PROBLEM TO SOLVE »
Copy out the first line of the listing and every line after it, exactly, until you have copied the line containing "SiGe$_3$ & No.".

RECORDED DATA »
Compound & Symmetry & System & Theory & Remark & Result & experimental value \\
\hline
Ba$_2$TiNbO$_6$ & No. 123 & - & MACE-MPA-0 (machine-learned potential) & - & elastic constant C44 85.17 GPa & - \\
GeSi5N8 & Pm & +0.8% uniaxial strain along [100] & PBE & - & longest distance from Si to its first shell of neighbours 1.769 Å; mean transverse strain -0.212 % & - \\
SiGe$_3$ & No. 187 & ε_[1$\bar{1}$00] = +2%, uniaxial & PBEsol & - & energy relative to the unstrained cell 3.725 meV/atom; uniaxial stress, positive in tension 2.635 GPa & - \\
Bi$_3$AsO$_7$ & No. 2 & - & LDA & - & hole mass (harmonic mean over directions) 1.827 m_e & - \\
WMoS$_2$Se$_2$ & No. 187 & ε$_{biax}$ = +1.5% in the (0001) plane & rev-vdW-DF2 & - & volume 20 Å³ per atom & - \\
PbSrTi2O6 & P4/mmm & at 5 GPa & WC & - & hole mass (harmonic mean over directions) 0.478 m_e & - \\
ZrTi$_2$N$_3$ & No. 71 & - & LAK & - & density of states within about 0.2 eV of the Fermi level 0.394 states/eV per atom & - \\
WMo & No. 65 & with the lattice vectors of NbMo & PBE & - & mean distance to the nearest neighbour 2.780 Å; mean distance from the W site to its 8 nearest neighbours 2.795 Å & - \\
BaMgBiCl & No. 129 & at p = 0.5 GPa & PBEsol & - & density of states within about 0.2 eV of the Fermi level 0.283 states/eV per atom & - \\
TiAsCl & P3m1 & -0.5% biaxial strain in the (0001) plane & PBE+D3(BJ) & without LO-TO splitting & top optical phonon 321 cm⁻¹ & - \\
Pb2ZrSnO6 & Amm2 & -2% biaxial strain in the (100) plane & r2SCAN & doubtful & mean electron mass 0.36 electron masses & - \\
BaCdAs2O7 & P-1 & -1.5% biaxial strain in the (001) plane & HSE06@PBE & - & calculated smallest direct gap 4.483 eV & - \\
HfSeTe & - & free-standing 2D crystal & PBE & - & mean in-plane Young's modulus of the sheet 53.78 N/m & - \\
Bi$_5$As$_3$ & No. 160 & with the lattice vectors of Sb$_5$As$_3$ & PBE & - & mean distance to the nearest neighbour 2.842 Å; mean distance from the Bi site to its first shell of neighbours 3.041 Å & - \\
zirconium nitride (ZrN) & No. 187 & - & PW91 & - & density of states within about 0.2 eV of the Fermi level 0.772 states/eV per atom & - \\
VF2 & P42/mnm & +0.5% biaxial strain in the (001) plane & MACE-MPA-0 (machine-learned potential) & - & lowest optical phonon at the zone centre (negative if imaginary) 72.24 cm⁻¹ & - \\
Mn$_6$ZnAlC$_2$ & No. 123 & - & MACE-MPA-0 (machine-learned potential) & - & volume 11 Å³ per atom & - \\
zirconia (ZrO$_2$) & No. 68 & with the lattice vectors of TiO$_2$ & SCAN & doubtful & hole mass (harmonic mean over directions) 1.078 m_e & - \\
Al$_4$As$_3$Sb & No. 160 & ε$_{biax}$ = +3.6% in the (10$\bar{1}$0) plane & PBEsol & - & volume 26 Å³ per atom & - \\
NaBiZr$_2$O$_6$ & No. 146 & under biaxial strain of +2% in the (10$\bar{1}$0) plane, other dimensions fixed & r2SCAN & - & mean distance to the nearest neighbour 2.124 Å; shortest distance from Zr to its first shell of neighbours 2.020 Å; longest distance from Zr to its first shell of neighbours 2.273 Å & - \\
FeMn$_3$ & No. 221 & - & PBE & doubtful & bulk modulus 284 GPa & - \\
InGaPAs & R3m & +0.75% uniaxial strain along [0001] & r2SCAN & - & volume 24 Å³ per atom & - \\
La$_3$FeAl$_2$O$_9$ & No. 123 & under biaxial strain of +2% in the (110) plane, other dimensions fixed & SevenNet-0 (machine-learned potential) & - & energy relative to the unstrained cell 11.67 meV/atom; mean in-plane stress, positive in tension 7.814 GPa & - \\
BaGa2H2 & P-3m1 & +3% uniaxial strain along [0001] & PBEsol & - & volume 17 Å³ per atom & unstrained BaGa2H2 (P-3m1): volume 17.40 Å³/atom (diffraction) \\
TaNi$_3$GeSi$_3$ & No. 6 & - & PBE & - & density of states within about 0.2 eV of the Fermi level 0.416 states/eV per atom & - \\
2H-SnS2 & P-3m1 & +3% biaxial strain in the (0001) plane & PBE+D3(BJ) & doubtful & mean electronic relative permittivity 8.792 & unstrained SnS2 (P-3m1): electronic permittivity 5.7 (along c, infrared reflectivity) \\
Y$_2$GaSn$_2$As & No. 38 & under uniaxial strain of -2.4% in the [100] direction, other dimensions fixed & PBE & - & mean distance to the nearest neighbour 2.953 Å; shortest distance from Y to its first shell of neighbours 2.920 Å; longest distance from Y to its first shell of neighbours 3.421 Å & - \\
hexagonal Laves phase TaCr$_2$ & - & - & PET-OMAD-S (machine-learned potential) & - & volume 13 Å³ per atom & volume 14.11 Å³/atom (diffraction) \\
NbPF & No. 187 & - & PET-MAD-S 1.6 (machine-learned potential) & doubtful: it includes the strain energy of another functional's geometry & energy of formation -1.2 eV per atom & - \\
TiMoAl & No. 156 & - & PBE & - & density of states within about 0.2 eV of the Fermi level 0.757 states/eV per atom; mean Fermi velocity 3.116 10⁵ m/s & - \\
MoFe$_2$B$_4$ & No. 71 & - & PET-OMat-S (machine-learned potential) & - & volume 8 Å³ per atom & volume 8.47 Å³/atom (diffraction) \\
LaOs3Pb2 & P6/mmm & - & PBE & - & density of states within about 0.2 eV of the Fermi level 1.288 states/eV per atom; spin polarisation near the Fermi level -3.09 %; largest spin moment on one atom 0.113 μB & - \\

Computed values

Task: estimate the rev-vdW-DF2 result for antimony cluster containing 5 atoms on alpha-cristobalite SiO₂(101), single silanol density 4.9 per nm² (not reacted with the substrate) (remark: the same calculation in r2SCAN+rVV10 missed its lab check; the flat form isn't level).
Answer: energy of the heaped or upright form less the flat-lying form -0.89 eV

Q: What does r2SCAN+rVV10 give for a 2-atom Ti cluster on TiN(111), with a full layer of O in the places of the next N (unreacted with the surface) (remark: this method missed its lab check; an idealized termination)?
A: The energy of the heaped or upright form less the flat-lying form is 2.94 eV.

Q: What does RPBE give for cluster of 3 Ir atoms on W(110) (not reacted with the substrate) (remark: the same calculation in r2SCAN+rVV10 missed its lab check)?
A: The energy of the heaped or upright form less the flat-lying form is 2.60 eV.

Q: What does GGA-PBEsol give for a 6-atom Sb cluster on bare monoclinic HfO2(-111) (unreacted with the surface) (remark: the same calculation in r2SCAN+rVV10 missed its lab check; a larger cell may hold a lower, longer shape; the flat form isn't level)?
A: The energy of the heaped or upright form less the flat-lying form is -1.07 eV.

Task: estimate the r2SCAN+rVV10 result for a 4-atom W cluster on Mo(110) (unreacted with the surface) (remark: this method missed its lab check).
Answer: energy of the heaped or upright form less the flat-lying form 2.45 eV

Task: estimate the r2SCAN+rVV10 result for a 4-atom Mo cluster on bare GaN(10-10) (unreacted with the surface) (remark: this method missed its lab check; rests on an intact structure that is metastable against reacting with the surface).
Answer: energy of the heaped or upright form less the flat-lying form 0.73 eV

Task: estimate the GGA-PBEsol result for titanium cluster (n = 5) on a bare TiC(100) substrate (not reacted with the substrate) (remark: the same calculation in r2SCAN+rVV10 missed its lab check; rests on an intact structure that is metastable against reacting with the surface).
Answer: energy of the heaped or upright form less the flat-lying form 0.78 eV

Task: estimate the r2SCAN+rVV10 result for a 3-atom Au cluster on Ru(0001), with a full layer of H in fcc hollows (not reacted with the substrate) (remark: this method missed its lab check).
Answer: energy of the heaped or upright form less the flat-lying form 0.01 eV

Q: What does r2SCAN+rVV10 give for a 3-atom Rh nanocluster on the hydroxylated α-Al₂O₃(0001) surface carrying 15.3 bridging OH per nm² (not reacted with the substrate) (remark: this method missed its lab check; the flat form isn't level)?
A: The energy of the heaped or upright form less the flat-lying form is -0.55 eV.

Task: estimate the GGA-PBEsol result for a cluster of 5 W atoms on a 1L h-BN sheet (not reacted with the substrate) (remark: the same calculation in r2SCAN+rVV10 missed its lab check).
Answer: energy of the heaped or upright form less the flat-lying form -1.86 eV

Q: What does rev-vdW-DF2 give for gold cluster (n = 4) on a bare MgO(100) substrate (not reacted with the substrate) (remark: the same calculation in r2SCAN+rVV10 missed its lab check; the flat form isn't level)?
A: The energy of the heaped or upright form less the flat-lying form is -0.58 eV.

Task: estimate the RPBE result for cluster of 3 Au atoms on Cu(111) (not reacted with the substrate) (remark: the same calculation in r2SCAN+rVV10 missed its lab check).
Answer: energy of the heaped or upright form less the flat-lying form 0.67 eV

Q: What does r2SCAN+rVV10 give for an adsorbed aluminum cluster of 3 atoms on the clean Ta-terminated θ-TaN(0001) surface (not reacted with the substrate) (remark: this method missed its lab check; the program warned about an electronic state; the slab's magnetism may be an artefact)?
A: The energy of the heaped or upright form less the flat-lying form is 2.59 eV.

Task: estimate the GGA-PBEsol result for silver cluster (n = 4) on a bare WC(0001) substrate with an tungsten-terminated surface (not reacted with the substrate) (remark: the same calculation in r2SCAN+rVV10 missed its lab check; a larger cell may hold a lower, longer shape).
Answer: energy of the heaped or upright form less the flat-lying form 0.67 eV

Q: What does GGA-PBEsol give for cluster of 3 Cu atoms on Pt(111) (not reacted with the substrate) (remark: the same calculation in r2SCAN+rVV10 missed its lab check)?
A: The energy of the heaped or upright form less the flat-lying form is 1.45 eV.

Q: What does rev-vdW-DF2 give for adsorbed Cu cluster of size n = 2 on Si(110) whose top Si atoms each carry one H (not reacted with the substrate) (remark: the same calculation in r2SCAN+rVV10 missed its lab check; rests on an intact structure that is metastable against reacting with the surface)?
A: The energy of the heaped or upright form less the flat-lying form is 0.15 eV.

Task: estimate the GGA-PBEsol result for iridium cluster (n = 2) on a bare RuO₂(110) substrate (not reacted with the substrate) (remark: the same calculation in r2SCAN+rVV10 missed its lab check; includes a change of the slab's own moment; rests on an intact structure that is metastable against reacting with the surface; the slab's magnetism may be an artefact).
Answer: energy of the heaped or upright form less the flat-lying form 1.79 eV

Q: What does HSE06+D3(BJ)//r2SCAN+rVV10 give for the Rh_6 cluster on a 1T-PtSe₂ monolayer (not reacted with the substrate) (remark: the same calculation in r2SCAN+rVV10 missed its lab check; rests on an intact structure that is metastable against reacting with the surface; the flat form isn't level)?
A: The energy of the heaped or upright form less the flat-lying form is -0.19 eV.

Task: estimate the GGA-PBEsol result for cluster of 6 Ru atoms on Rh(111) (not reacted with the substrate) (remark: the same calculation in r2SCAN+rVV10 missed its lab check; its magnetic state differs between methods).
Answer: energy of the heaped or upright form less the flat-lying form 0.98 eV

Q: What does GGA-PBEsol give for a 5-atom Cu cluster on bare hexagonal La2O3(0001) (not reacted with the substrate) (remark: the same calculation in r2SCAN+rVV10 missed its lab check)?
A: The energy of the heaped or upright form less the flat-lying form is 0.05 eV.

Task: estimate the r2SCAN+rVV10 result for a 5-atom Ru cluster on bare RuAl(110) (unreacted with the surface) (remark: this method missed its lab check; the slab's magnetism may be an artefact).
Answer: energy of the heaped or upright form less the flat-lying form 0.92 eV

Q: What does r2SCAN+rVV10 give for cluster of 6 Rh atoms on Ir(111) (not reacted with the substrate) (remark: this method missed its lab check; a larger cell may hold a lower, longer shape; the program warned about an electronic state)?
A: The energy of the heaped or upright form less the flat-lying form is 1.26 eV.

Task: estimate the r2SCAN+rVV10 result for a 3-atom Re cluster on graphene (unreacted with the surface) (remark: this method missed its lab check; the flat form isn't level).
Answer: energy of the heaped or upright form less the flat-lying form -0.83 eV

Task: estimate the RPBE result for cluster of 5 Ti atoms on Ta(110) (not reacted with the substrate) (remark: the same calculation in r2SCAN+rVV10 missed its lab check).
Answer: energy of the heaped or upright form less the flat-lying form 1.43 eV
We ran rSCAN on rhombohedral Ge<sub>2</sub>SiC (R-3m) (under an applied pressure of 2 GPa) and found that its density of electronic states g(E) within roughly 0.2 eV on either side of the Fermi level is 0.195 states/eV per atom.

When tetragonal Ca<sub>2</sub>TaCo<sub>4</sub>Si<sub>3</sub> (P-4m2) (fixed Ca<sub>2</sub>TaIr<sub>4</sub>Si<sub>3</sub> cell) is calculated with MS-B86bl, the density of electronic states g(E) within roughly 0.2 eV on either side of the Fermi level is 0.714 states/eV per atom.

When monoclinic PbHgSSe (P2/m) is calculated with OFR2, the density of electronic states g(E) within roughly 0.2 eV on either side of the Fermi level is 0.247 states/eV per atom.

When rhombohedral MnGeO<sub>3</sub> (R32) is calculated with DFT-LDA (remark: not the ground state), the density of electronic states g(E) within roughly 0.2 eV on either side of the Fermi level is 0.124 states/eV per atom, the spin polarization ratio near the Fermi energy is 91.81 % and the maximum local spin moment is 4.726 μB. Measurements on MnGeO3 (orthorhombic, Pbca) find an ordered moment of 4.27 μB (for Mn, 1.1 K, Mn II site).

We ran WC on monoclinic PtPd<sub>2</sub>NiGe<sub>4</sub> (Pm) and found that its density of electronic states g(E) within roughly 0.2 eV on either side of the Fermi level is 0.302 states/eV per atom.

We ran BEEF-vdW on trigonal Ti<sub>2</sub>Ni<sub>4</sub>ZnAl (P-3m1) (-1.2% strain applied along the [1-100] axis) and found that its density of electronic states g(E) within roughly 0.2 eV on either side of the Fermi level is 0.838 states/eV per atom, its strain-induced change in total energy is 1.030 meV/atom and its uniaxial normal stress (compression negative) is -1.914 GPa.

We ran DFT-LDA on trigonal Hf<sub>2</sub>Ni<sub>3</sub>CuAl<sub>2</sub> (P3m1) (under an applied pressure of 9 GPa) and found that its density of electronic states g(E) within roughly 0.2 eV on either side of the Fermi level is 0.449 states/eV per atom.

We ran DFT (r2SCAN) on orthorhombic HfTa<sub>4</sub>Mo (Amm2) and found that its density of electronic states g(E) within roughly 0.2 eV on either side of the Fermi level is 1.254 states/eV per atom.

When LaCoAs (I41md) is calculated with DFT-LDA, the density of electronic states g(E) within roughly 0.2 eV on either side of the Fermi level is 0.972 states/eV per atom.

We ran r2SCAN+SOC on tetragonal Ba<sub>2</sub>IrO<sub>4</sub> (I4/mmm) (ε<sub>biax</sub> = +1.6% in the (100) plane) and found that its density of electronic states g(E) within roughly 0.2 eV on either side of the Fermi level is 0.420 states/eV per atom.

When cubic YReNi<sub>4</sub> (F-43m) is calculated with DFT (r2SCAN), the density of electronic states g(E) within roughly 0.2 eV on either side of the Fermi level is 0.771 states/eV per atom, the spin polarization ratio near the Fermi energy is -67.98 % and the maximum local spin moment is 1.961 μB.

We ran DFT (PBEsol) on Hg3Cd2Te5 (R-3m) (on the lattice of Hg3Zn2Te5) (remark: doubtful: the k-mesh, or the interpolation on it, may be too coarse) and found that its density of electronic states g(E) within roughly 0.2 eV on either side of the Fermi level is 0.467 states/eV per atom.

When hexagonal Ru<sub>9</sub>Pt (P-6m2) (under an applied pressure of 2.5 GPa) is calculated with DFT (PBEsol), the density of electronic states g(E) within roughly 0.2 eV on either side of the Fermi level is 0.843 states/eV per atom.

We ran DFT (PBEsol) on HgSnAs (C2) and found that its density of electronic states g(E) within roughly 0.2 eV on either side of the Fermi level is 0.393 states/eV per atom.

We ran DFT (PBEsol) on monoclinic Cu<sub>2</sub>HgSiSeTe<sub>3</sub> (Cm) ((100)-plane biaxial strain: +3%, cell clamped out of plane) and found that its density of electronic states g(E) within roughly 0.2 eV on either side of the Fermi level is 0.039 states/eV per atom, its strain-induced change in total energy is 18.72 meV/atom and its average in-plane stress (tensile positive) is 3.656 GPa.

When tetragonal ZnNi<sub>3</sub> (I4/mmm) (fixed NbNi<sub>3</sub> cell) is calculated with DFT (r2SCAN), the density of electronic states g(E) within roughly 0.2 eV on either side of the Fermi level is 0.888 states/eV per atom, the Fermi-surface average of v<sub>F</sub> is 2.689 10⁵ m/s, the spin polarization ratio near the Fermi energy is -65.55 % and the maximum local spin moment is 0.783 μB.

EXERCISE OUTPUT »
Compound & Symmetry & System & Theory & Remark & Result & experimental value \\
\hline
Ba$_2$TiNbO$_6$ & No. 123 & - & MACE-MPA-0 (machine-learned potential) & - & elastic constant C44 85.17 GPa & - \\
GeSi5N8 & Pm & +0.8% uniaxial strain along [100] & PBE & - & longest distance from Si to its first shell of neighbours 1.769 Å; mean transverse strain -0.212 % & - \\
SiGe$_3$ & No. 187 & ε_[1$\bar{1}$00] = +2%, uniaxial & PBEsol & - & energy relative to the unstrained cell 3.725 meV/atom; uniaxial stress, positive in tension 2.635 GPa & - \\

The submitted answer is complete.